Basically Joel and his buddy told the market they have landed major contracts (they said they had an agreement with Amazon for christ sake, little Aussie untested company getting an Amazon logistics contract? Rubbish, just rubbish) and gave potential earnings with each release. But they did not actually say that the customers were under no requirement to actually use their system. Plus they keep giving grey area answers about phase in and roll out periods and performance tuning that needs to happen before the actual earnings start buuuut unless the customers use their app for a trip specifically there will be 0 earnings, not 30,000 predicted trips per month and the crap they've been saying.

I don't buy naivety etc for one second. They deliberately held back critical information about the potential earnings and contract conditions and tricked the market, pumped up the share price, got a HUGE chunk of funding ($100m) from a company who should be embarrassed for not doing their homework.

Expect lawsuits from many extremely angry powered people.
 
Given themselves a couple of hundred grand pay rise despite losing $5million with revenue under $500k, from memory in the AFR today.

Very poorly governed company by the looks. Need a new, independent board.
 
Given themselves a couple of hundred grand pay rise despite losing $5million with revenue under $500k, from memory in the AFR today.

Very poorly governed company by the looks. Need a new, independent board.

They are stuffed and they know it so why not cash in while they can. And yeah actual sales was around $270k, the rest in the revenue was interest on their capital raising. Their sales is now actually lower than Joel and the other guys combined salary (they also pay themselves in USD I think).

ASIC awoke from their slumber and is now looking into the company.

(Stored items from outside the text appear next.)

Estimates for ideal, clean interfaces

Calculations on the Ru(0001) (P6_3/mmc)/Sb2Te3(0001) (R-3m) interface with ML-predicted r2SCAN+rVV10 (remark: this method failed a lab check: work of separation) yield a work per unit area to separate the interface into two free surfaces of 1.99 J m-2.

Note: every value here is a machine-learned estimate of the named method's result; none was calculated or measured. Some random noise has been added.

At the ML-predicted r²SCAN level, the work of separation for the RuAl (110)-on-MnP-type NiGe (011) interface carrying 4.9 atoms of B per square nanometre (remark: not checked against measurements) is 2.6 J m⁻².
The binding energy (positive if they attract) (between neutral defects) for the Na interstitial adjacent to the Li interstitial in germanium, according to ML-predicted HSE, is 0.8 eV.
ML-predicted r²SCAN puts the segregation energy (negative when the best interface site is more stable than a site inside the semiconductor) for substitutional Se on the Si site at the interface between ZrGe (FeB type) and Si (001) (remark: an idealized interface) at about -3.58 eV.
Checked the ML-predicted HSE complex binding energy for neutral pair from neutral constituents (isolated defects minus complex) for the Cd–Zr complex (Cd_{Ga}–Zr_{i}) in gallium phosphide and got 2.6 eV.
Checked the ML-predicted HSE binding energy of the complex for neutral pair from neutral constituents (positive = bound) for As at a substitutional site next to Al in an interstitial position in germanium and got 0.31 eV.
With the ML-predicted HSE functional, the total binding energy (energy released on assembling the neutral cluster from isolated neutral defects) for a vacant site bordered by two S and one B in substitutional positions in diamond-cubic germanium works out to 4.9 eV.
The short answer is that the ML-predicted r²SCAN+rVV10 work of separation after relaxation for the Pt3Sn (111)/wolframite-type InTaO4 (010) interface with N at a coverage of 0.75 ML (remark: this method failed a lab check: a work of adhesion's change between two substrates) is 0.20 J m⁻².
In the case of C on P's site next to Co on In's site in zinc-blende InP (F-43m), the E_bind for neutral defects (isolated defects minus complex) from ML-predicted HSE is 0.1 eV.
Applied to the Pt<sub>i</sub>-F<sub>i</sub> associate in zinc-blende SiGe (#216, alloy in an ordered configuration), ML-predicted HSE gives the binding energy E<sub>b</sub> for neutral pair from neutral constituents (positive = bound) as 1.29 eV.
The ML-predicted r²SCAN value of the segregation energy per dopant atom for N on a host lattice site at the interface of Cu on Si (110) (remark: an idealized interface) is -2.2 eV.
Our ML-predicted r²SCAN estimate of the interface segregation energy (lowest-energy interface site minus semiconductor bulk site) for the Mg_Ge substitutional defect at the junction of TiGe2 and Ge (111) (remark: an idealized interface) is -1.7 eV.
What does ML-predicted HSE give for the pair binding energy for neutral defects (positive if bound) of the Li interstitial complexed with the N interstitial in rutile GeO2? 3.0 eV.
Note that the ML-predicted HSE pair binding energy for neutral defects (positive means attraction) for an indium-on-germanium substitution next to a scandium-on-germanium substitution (InGe–ScGe) in zinc-blende SiGe (alloy with ordered site occupancy) is 0.5 eV.
This section concerns Rh (111) on Sr-terminated orthorhombic perovskite-type SrHfO3 (101) with a sheet density of 9.0e14 B atoms per cm² between them (remark: this method failed a lab check: a work of adhesion's change between two substrates), whose relaxed work of separation in ML-predicted r²SCAN+rVV10 is about 2.7 J m⁻².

The company needs to sack their board but it is Joel, his buddy and one other guy who are the board. I don't think they are in a hurry to get themselves booted. The company could technically continue to exist for 15+ years losing $5m a year in its current state.
 
They are stuffed and they know it so why not cash in while they can. And yeah actual sales was around $270k, the rest in the revenue was interest on their capital raising. Their sales is now actually lower than Joel and the other guys combined salary (they also pay themselves in USD I think).

ASIC awoke from their slumber and is now looking into the company.

The company needs to sack their board but it is Joel, his buddy and one other guy who are the board. I don't think they are in a hurry to get themselves booted. The company could technically continue to exist for 15+ years losing $5m a year in its current state.

Except for the class action settlement. But I suppose, buyer beware, a few promising signs and people will ignore all sorts of governance problems.